This project explores techniques in image processing that involve examining and analyzing an images' frequencies. Some of the techniques that are
implemented here include edge detection, blurring, sharpening, image hybridization, and image blending. Each of these techniques' implementation
will be discussed below.
Finite Difference Operator
In order to create an edge detector, we first made use of the finite difference operators Dx = [1, -1] and Dy = [1, -1]T
to find the partial derivatives of our image. By convolving Dx with our image, we are able to find sharp changes in pixel values of neighboring
horizontal pixels, indicating the presence of a vertical edge. Likewise, convolving Dy with our image allows us to determine the locations of
horizontal edges. These represent the partial derivatives of the images in the x and y. Then to find the edges throughout the image, we can determine the
magnitude of each pixel's gradient. We do this by computing √(Dx2 + Dy2) for each pixel. Then to
filter out noise, we binarize the image, setting a threshold for the magnitude of the gradient.
Original Cameraman Image
Dx Derivative
Dy Derivative
Gradient Magnitude
Binarized Gradient (Threshold = 60)
Derivative of Gaussian (DoG)
However, the edge image created by using the difference operators is a bit noisy. In order to produce the image above, a gradient
magnitude threshold of 60 was required and we therefore have fainter lines denoting the edges. We can improve upon this by convolving the image with a Gaussian
filter and then use our difference operators. As seen below, the derivative images are much less noisy and we can use a threshold of 20 to obtain much thicker
lines on our edge image.
Dx Derivative
Dy Derivative
Gradient Magnitude
Binarized Gradient (Threshold = 20)
Note that we can simplify the process by first convolving our Gaussian filter with finite difference operators Dx and
Dy to get the derivative of the Gaussian kernel with respect to x and y, DoGx and DoGy. Then when
we convolve this with our camera man image, we get a nearly identical result. There are not many visible differences between the edge images
created by this and the previous method.
DoGx Derivative
DoGy Derivative
DoG Gradient Magnitude
DoG Binarized Gradient (Threshold = 20)
DoG x derivative
DoG y derivative
Image Sharpening
In this section, we implement an unsharp mask filter, which is used to artificially make an image look sharper. We go about this by
first blurring an image by a Gaussian kernel, which acts as a low pass filter. Then in order to obtain the high frequencies that were
lost, we perform a pixel-wise substraction of the blurred image from the original image. Then with this high frequency component, we
multiply it by a scaling factor α and add it back to the original image. This enhances the high frequency components of the
orignal image, making it appear sharper. Note that the difference images were min-max normalized for visibility purposes.

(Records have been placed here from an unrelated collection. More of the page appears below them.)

Calculated properties

- 4H-SiC (P63mc) with B on 2.08% of the Si sites (1.0×10²¹ cm⁻³), periodic array of neutral dopants, site beside 4 C (hexagonal), at the undoped r2SCAN lattice, site symmetry 3m, no spin-orbit coupling: LAK on r²SCAN geometries (remark: not checked against measurements; another form is close in energy, and other methods may prefer it) number of mobile holes per impurity atom 1
- boron-doped SiGe (F-43m) with a dopant concentration of 2.2×10²⁰ atoms/cm³ (0.926% of the germanium replaced), periodically doped ordered alloy, neutral impurities, r2SCAN cell parameters from before doping, excluding SOC: TASK on r²SCAN geometries (remark: not checked against measurements) number of mobile holes per impurity atom 1
- InP (F-43m) with C on 3.12% of the P sites (6.1×10²⁰ cm⁻³), periodic array of neutral dopants, at the undoped r2SCAN+rVV10 lattice, no spin-orbit coupling: TASK on r²SCAN geometries (remark: not checked against measurements) number of mobile holes per impurity atom 1
- 2H-WSe$_2$ (P63/mmc) with 6.25% of the Se atoms replaced by P (2.0×10²¹ cm⁻³), ordered uncharged dopants in a bulk layered crystal, r2SCAN+rVV10-optimized lattice of the undoped material, spin-orbit effects ignored: LAK on r²SCAN+rVV10 geometries (remark: not checked against measurements) number of mobile holes per impurity atom 1
- carbon-doped GaAs (F-43m) with a dopant concentration of 3.4×10²⁰ atoms/cm³ (1.56% of the arsenic replaced), neutral dopants in a periodic supercell, undoped r2SCAN lattice parameters, without SOC: TASK on r²SCAN geometries (remark: not checked against measurements) number of mobile holes per impurity atom 1
- GaAs (F-43m) with C on 3.7% of the As sites (8.1×10²⁰ cm⁻³), periodic array of neutral dopants, at the undoped r2SCAN lattice, no spin-orbit coupling: HSE06 on r²SCAN geometries (remark: not checked against measurements) number of mobile holes per impurity atom 1, computed bandgap of the undoped material 1.318 eV
- Si$_3$Ge in the P-4m2 structure with 2.08% substitution of Si by B (7.5×10²⁰ cm⁻³), ordered alloy, periodic array of neutral dopants, site beside 4 Si, at the undoped r2SCAN lattice, site symmetry -42m, no spin-orbit coupling: LAK on r²SCAN geometries (remark: not checked against measurements; another form is close in energy, and other methods may prefer it) number of mobile holes per impurity atom 1
- SiGe (F-43m) with Tl on 1.56% of the Ge sites (3.7×10²⁰ cm⁻³), ordered alloy, periodic array of neutral dopants, at the undoped r2SCAN lattice, no spin-orbit coupling: TASK on r²SCAN geometries (remark: not checked against measurements) number of mobile holes per impurity atom 1
- Mo-site-doped 2H-MoSe$_2$ (P63/mmc) with an atomic ratio Nb/(Mo + Nb) of 2% (3.2×10²⁰ cm⁻³), ordered uncharged dopants in a bulk layered crystal, r2SCAN+rVV10-optimized lattice of the undoped material, spin-orbit effects ignored: r²SCAN on r²SCAN+rVV10 geometries (remark: not checked against measurements) number of mobile holes per impurity atom 1
- Si (Fd-3m) with B on 3.12% of the Si sites (1.5×10²¹ cm⁻³), periodic array of neutral dopants, at the undoped r2SCAN lattice, no spin-orbit coupling: r2SCAN meta-GGA (remark: not checked against measurements) number of mobile holes per impurity atom 1
- gallium-doped 3C-SiC (F-43m) with [Ga_Si] = 7.6×10²⁰ cm⁻³ (1.56% of that sublattice), neutral dopants in a periodic supercell, undoped r2SCAN lattice parameters, without SOC: TASK on r²SCAN geometries (remark: not checked against measurements; one dopant per cell can't show mixed charge states) number of mobile holes per impurity atom 1
- Si3Ge (P-4m2) with Al on 3.12% of the Ge sites (3.8×10²⁰ cm⁻³), ordered alloy, periodic array of neutral dopants, at the undoped r2SCAN lattice, no spin-orbit coupling: r2SCAN meta-GGA (remark: not checked against measurements) number of mobile holes per impurity atom 1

Calculations on 2H-AlN ([0001]–[11-20] shear strain: +1.12%) with DFT (r2SCAN) yield a strain energy of 0.503 meV per atom and a shear stress of 1.381 GPa.
With DFT (r2SCAN), we obtain for Bi2Ni (space group C2/m, monoclinic) (+1.6% uniaxial deformation along [001]) (remark: without LO-TO splitting) a highest phonon wavenumber at q = 0 (without LO–TO splitting) of 214 cm^-1.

Due to the
difference images containing values less than 0, the values would get clipped to 0 when displaying the image, making it very dark.
Taj Mahal
Blurred Image
Difference Image Min-Max Normalized
Sharpened Image (α = 2)
Moon
Blurred Image
Difference Image Min-Max Normalized
Sharpened Image (α = 5)
Additionally, an experiment was performed to see how well this sharpening technique could do in trying to recover lost information
due to a blur. To do this an image was blurred once, and then the above process was applied to the new blurred image (i.e. blurred again
and then substracted). As seen in the below results, this sharpening technique does do a decent job rehighlighting some features.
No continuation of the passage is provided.